Work to be completed ▸
List everyone who is named with the title "Mr" in the debate excerpt on the VITAB deal below, including those speaking.
----- Text block -----
Mr Kaine: That is what the Chief Minister says is a good deal.

MR HUMPHRIES: That is what the Chief Minister said was a good deal. She has not repeated that claim today, but she also has not refuted it. She also has not withdrawn it. Mr Berry, on the other hand, rose and said that he actually still believes that the whole thing was a good deal. What the Pearce inquiry says, as I read it, is that Mr Berry said things about the deal, in this place and elsewhere, which turned out to be untrue, but he was not responsible for that because he did not know that they were untrue at the time. He was misled by other people about the facts, and that is his excuse for not being personally responsible for the fiasco which the VITAB deal has now become.

The fact is that what he said, both in this place and outside this place, was untrue. Point after point was untrue. Let me run through some of the things. We have this extraordinary statement in the Chief Minister's tabling statement today:

... none of the wild allegations by the Liberal Party about the VITAB issue has been proved correct.
----- Recorded information -----
Ga0.75Al0.25As/Al0.625Ga0.375As0.75Sb0.25 heterostructure on a (001) InP substrate by ML-HSE06 + SOC (remark: this method failed a lab check) -> band offset VBM(Al0.25Ga0.75As) − VBM(Al0.625Ga0.375As0.75Sb0.25) 0.04 eV
In0.875Ga0.125As/In0.1875Al0.8125Sb on InP(001) by ML-HSE06 + SOC (remark: this method failed a lab check) -> band offset VBM(In0.875Ga0.125As) − VBM(In0.1875Al0.8125Sb) -0.49 eV
Al0.875Ga0.125P0.125Sb0.875/Ga0.125In0.875As heterostructure on a (001) InAs substrate by ML-HSE06 + SOC (remark: this method failed a lab check) -> band offset VBM(Al0.875Ga0.125P0.125Sb0.875) − VBM(In0.875Ga0.125As) 0.15 eV
Hg0.0625Cd0.5Mg0.4375S0.125Se0.75Te0.125/In0.3125Al0.25Ga0.4375As on GaAs(001) by ML-HSE06 + SOC (remark: this method failed a lab check) -> band offset VBM(Hg0.0625Cd0.5Mg0.4375S0.125Se0.75Te0.125) − VBM(In0.3125Al0.25Ga0.4375As) -0.72 eV
Ga0.5625Al0.4375As/Hg0.1875Zn0.1875Mg0.625S heterostructure on a (001) GaAs0.8125P0.1875 substrate by ML-HSE06 + SOC (remark: this method failed a lab check) -> band offset VBM(Al0.4375Ga0.5625As) − VBM(Hg0.1875Zn0.1875Mg0.625S) 1.66 eV
In0.1875Al0.6875Ga0.125P/Al0.375Ga0.625As0.75P0.25 heterostructure on a (001) GaAs substrate by ML-HSE06 + SOC (remark: this method failed a lab check) -> band offset VBM(In0.1875Al0.6875Ga0.125P) − VBM(Al0.375Ga0.625As0.75P0.25) -0.49 eV
Zn0.9375Cd0.0625Se/AlAs0.875P0.125 on In0.25Ga0.75As(001) by ML-HSE06 + SOC (remark: this method failed a lab check) -> band offset VBM(Zn0.9375Cd0.0625Se) − VBM(AlAs0.875P0.125) -0.41 eV
In0.375Ga0.625As0.3125Sb0.6875/GaAs on GaAs(001) by ML-HSE06 + SOC (remark: this method failed a lab check) -> band offset VBM(In0.375Ga0.625As0.3125Sb0.6875) − VBM(GaAs) 1.01 eV
GaP0.0625As0.9375/Si heterostructure on a (001) Si0.5Ge0.5 substrate by ML-HSE06 + SOC (remark: this method failed a lab check) -> band offset VBM(GaAs0.9375P0.0625) − VBM(Si) 0.26 eV
CdO/Al0.75In0.25N heterostructure on a (0001) GaN substrate by ML-HSE06 + SOC (remark: this method failed a lab check) -> band offset VBM(CdO) − VBM(In0.25Al0.75N) 0.59 eV
AlAs0.375Sb0.625/In0.375Al0.625As0.4375Sb0.5625 on GaSb(001) by ML-HSE06 + SOC (remark: this method failed a lab check) -> band offset VBM(AlAs0.375Sb0.625) − VBM(In0.375Al0.625As0.4375Sb0.5625) -0.06 eV
In0.0625Ga0.9375As0.125Sb0.875/In0.4375Al0.5625As0.5625Sb0.4375 heterostructure on a (001) GaSb substrate by ML-HSE06 + SOC (remark: this method failed a lab check) -> band offset VBM(In0.0625Ga0.9375As0.125Sb0.875) − VBM(In0.4375Al0.5625As0.5625Sb0.4375) 0.49 eV
In0.3125Al0.6875N/In0.375Al0.1875Ga0.4375N on AlN(0001) by ML-HSE06 + SOC (remark: this method failed a lab check) -> band offset VBM(In0.3125Al0.6875N) − VBM(In0.375Al0.1875Ga0.4375N) -0.27 eV
AlP0.0625As0.9375/Al0.5Ga0.5As0.5625Sb0.4375 heterostructure on a (001) InAs substrate by ML-HSE06 + SOC (remark: this method failed a lab check) -> band offset VBM(AlAs0.9375P0.0625) − VBM(Al0.5Ga0.5As0.5625Sb0.4375) -0.46 eV
AlAs0.625Sb0.375/In0.625Al0.25Ga0.125As0.6875Sb0.3125 on GaSb(001) by ML-HSE06 + SOC (remark: this method failed a lab check) -> band offset VBM(AlAs0.625Sb0.375) − VBM(In0.625Al0.25Ga0.125As0.6875Sb0.3125) -0.14 eV
Al0.75In0.25N/Ga0.75Al0.25N heterostructure on a (10−10) AlN substrate by ML-HSE06 + SOC (remark: this method failed a lab check) -> band offset VBM(In0.25Al0.75N) − VBM(Al0.25Ga0.75N) 0.00 eV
CsCuSe4 in P2 by ML-r2SCAN -> r2SCAN high-frequency relative permittivity 7.16
hexagonal In3AgC2O9 in P63/m, hexagonal by ML-HSE06, on the structure from r2SCAN -> high-frequency dielectric constant (HSE06) 3.35
ZnCd2As2O8 in I41/acd by ML-r2SCAN -> high-frequency dielectric constant ε∞ 3.60
apatite-type Ba5(PO4)3Cl by ML-r2SCAN -> high-frequency dielectric constant ε∞ 2.90
CaZnAs2O7 in P21/c by ML-r2SCAN -> r2SCAN high-frequency relative permittivity 3.17
Ba3Sc3Cu2O9 in P21 by ML-PBEsol+U -> high-frequency dielectric constant ε∞ 5.64
Mn5As4P25 in P-1 by ML-r2SCAN -> r2SCAN high-frequency relative permittivity 17.2
cubic Li3SbSe4 in P-43n, cubic by ML-HSE06 -> high-frequency dielectric constant ε∞ 4.62
rhombohedral HgMgSeS in R3m, rhombohedral by ML-HSEsol -> high-frequency dielectric constant ε∞ 6.10
triclinic C16H24B2P2 in P-1, triclinic by ML-r2SCAN -> r2SCAN high-frequency relative permittivity 2.80
Al10O11 in P-1 by ML-HSE06 -> high-frequency dielectric constant ε∞ 3.91
KYSiSe4 in P-1 by ML-r2SCAN -> r2SCAN high-frequency relative permittivity 4.85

Surrogate-model predictions for real and hypothetical materials (not first-principles results)

Q: What does ML-r2SCAN meta-GGA give for the InGaP$_{2}$ (110)–CuS$_{2}$ interface?
A: The interfacial energy per unit area (γ$_{int}$) is -0.1 J/m2.

Q: What does ML-r2SCAN meta-GGA give for the Si (001)–ScNi$_{2}$ interface?
A: The interfacial energy per unit area (γ$_{int}$) is -0.2 J/m2.

Task: estimate the ML-r2SCAN meta-GGA result for the AlGaN$_{2}$ (000-1)–LaS interface.
Answer: interfacial energy per unit area (γ$_{int}$) 1.3 J/m2

Q: What does ML-r2SCAN meta-GGA give for the AlGaAs$_{2}$ (110)–PtCoO$_{2}$ interface?
A: The interfacial energy per unit area (γ$_{int}$) is -2.9 J/m2.

Task: estimate the ML-r2SCAN meta-GGA result for the H-terminated diamond (111)–Mg$_{2}$Y interface.
Answer: interfacial energy per unit area (γ$_{int}$) -0.1 J/m2

Q: What does ML-r2SCAN meta-GGA give for Er3Si5 on CdSe(10-10)?
A: The interfacial energy per unit area (γ$_{int}$) is -0.7 J/m2.

Task: estimate the ML-r2SCAN meta-GGA result for the c-BN (110)–TaSi$_{2}$ interface.
Answer: interfacial energy per unit area (γ$_{int}$) 4.0 J/m2

Q: What does ML-r2SCAN meta-GGA give for the GaSb (001)–Zn interface?
A: The interfacial energy per unit area (γ$_{int}$) is 0.6 J/m2.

Estimates, from a fitted model

For each compound: ML-estimated shear modulus [GPa]; ML-estimated bulk modulus [gigapascals]; ML-estimated formation enthalpy [eV/atom]
Fe0.8Co0.2Br3 | 8.0, 14.3, -0.68
ZnTiPd₂Sb₂ | 38.4, 100, -0.60
Ho₂SrAl₂O₇ | 111, 182, -3.66
CaNdCoO₄ | 72, 142, -2.79
Ca₂Lu₃Al₉SiC₉ | 109, 136, -0.51
In₂Fe₂Ru₂Au | 54, 162, -0.07
V₂Al₂₀.₁₉Cd₀.₀₁ | 45.5, 88, -0.13
NbTi0.97Sn0.03V | 38.0, 140, -0.05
-----
Answer box ▸
Mr Kaine, Mr Humphries, Mr Berry